Slovenian thinker Slavoj Žižek is such a communist. He is described as an author of “sheer brilliance” with a big following in Western academic circles. The Chronicle of Higher Education described him as “the Elvis of cultural theory.” The New Republic calls him “the most dangerous philosopher in the West.” He writes in English and has nearly 50 titles on his Amazon author page.

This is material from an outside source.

Simulation summary

GGA-PBEsol predicts that a (11-20)-oriented surface of ordered In0.5Ga0.5P (P3m1, #156) (8.0 Å slab) has an electron affinity of 3.81 eV. GGA-PBE predicts that a neutral Ge vacancy (next to 1 Ge and 3 Si) in Ge2Si (Cm) (30-atom cell) (remark: doubtful) has a net spin moment of the cell of 0.366 μB and a largest spin moment on one atom of 0.060 μB. PET-OMAD-S (machine-learned potential) predicts that a S-on-P substitution (SP) in BaIr2P2 (I4/mmm, #139) (1 in every 10 substituted) has a substitution energy of 0.80 eV. GGA-PBE predicts that a (100)-oriented surface of GeSc2Te4 (I-4m2, #119) (8.7 Å slab) (remark: doubtful: it includes the strain energy of another functional's geometry) has a surface energy of 0.24 J/m2. r²SCAN gives a (100)-oriented surface of lithium metagermanate (Cmc21, #36) (14.5 Å slab) an ionization potential of 6.47 eV. In the lab, InSb (zincblende, F-43m) shows an electron affinity of 4.59 eV (298 K). GGA-PBEsol predicts that a (001)-oriented surface of indium antimonide (Pa-3, #205) (4.0 Å slab) has an electron affinity of 3.78 eV. GGA-PBE predicts that the (0001) surface of WRh3 (P63/mmc) (10.8 Å film) has a surface energy of 2.56 J/m2. GGA-PBE predicts that ordered Hf0.5Zr0.5GeO4 (I-4m2, #119) has a formation energy of -2.57 eV/atom. As measured, BaO2 (I4/mmm) has a = 3.806, c = 6.841 Å (C11) and a density of 5.43 g/cm³ (tetragonal). GGA-PBE gives tetragonal barium peroxide a lattice constant a of 3.850 Å, a lattice constant c of 6.966 Å, a density of 5.447 g/cm³, a mean distance to the nearest neighbour of 1.912 Å and a shortest distance between two atoms of 1.501 Å. PW91 gives NdNi2Si2 (I4/mmm, #139) a magnetic moment of 0.68 μB/atom. LDA gives a sheet of As2Se2S an electron effective mass of 0.77 m_e. GGA-PBE gives a film with its surfaces parallel to the (111) planes of LaIn3 (around 8 angstroms thick, outermost indium swapped out for lead) a density of states within about 0.2 eV of the Fermi level of 0.503 states/eV per atom.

Christian Alejandro Gonzalez reviews his new book The Courage of Hopelessness in National Review. The review, entitled Slavoj Žižek, Fashionable Revolutionary, shows how the author makes the case that virtually all problems can be blamed on global capitalism:
Like much of Žižek’s work, The Courage of Hopelessness seeks above all to convince us that the neoliberal world order is fatally deficient. In Žižek’s view it allows “politicians, bankers, and managers” to “realize their greed” by stashing their ill-earned wealth in offshore tax havens. It creates false scarcity and exacerbates already-savage income inequalities. It destabilizes the lives of working people. It establishes sweatshops (in Asia), resuscitates slavery (in Qatar), and necessitates oppressive policies of social control. The way to overcome these troubles, Žižek argues, is by reinvigorating the politics of the radical left, unabashedly embracing Communism, and confronting the behemoth of the capitalist economy.
And Žižek does not shrink from the Marxist-Leninist prescription for revolutionary violence.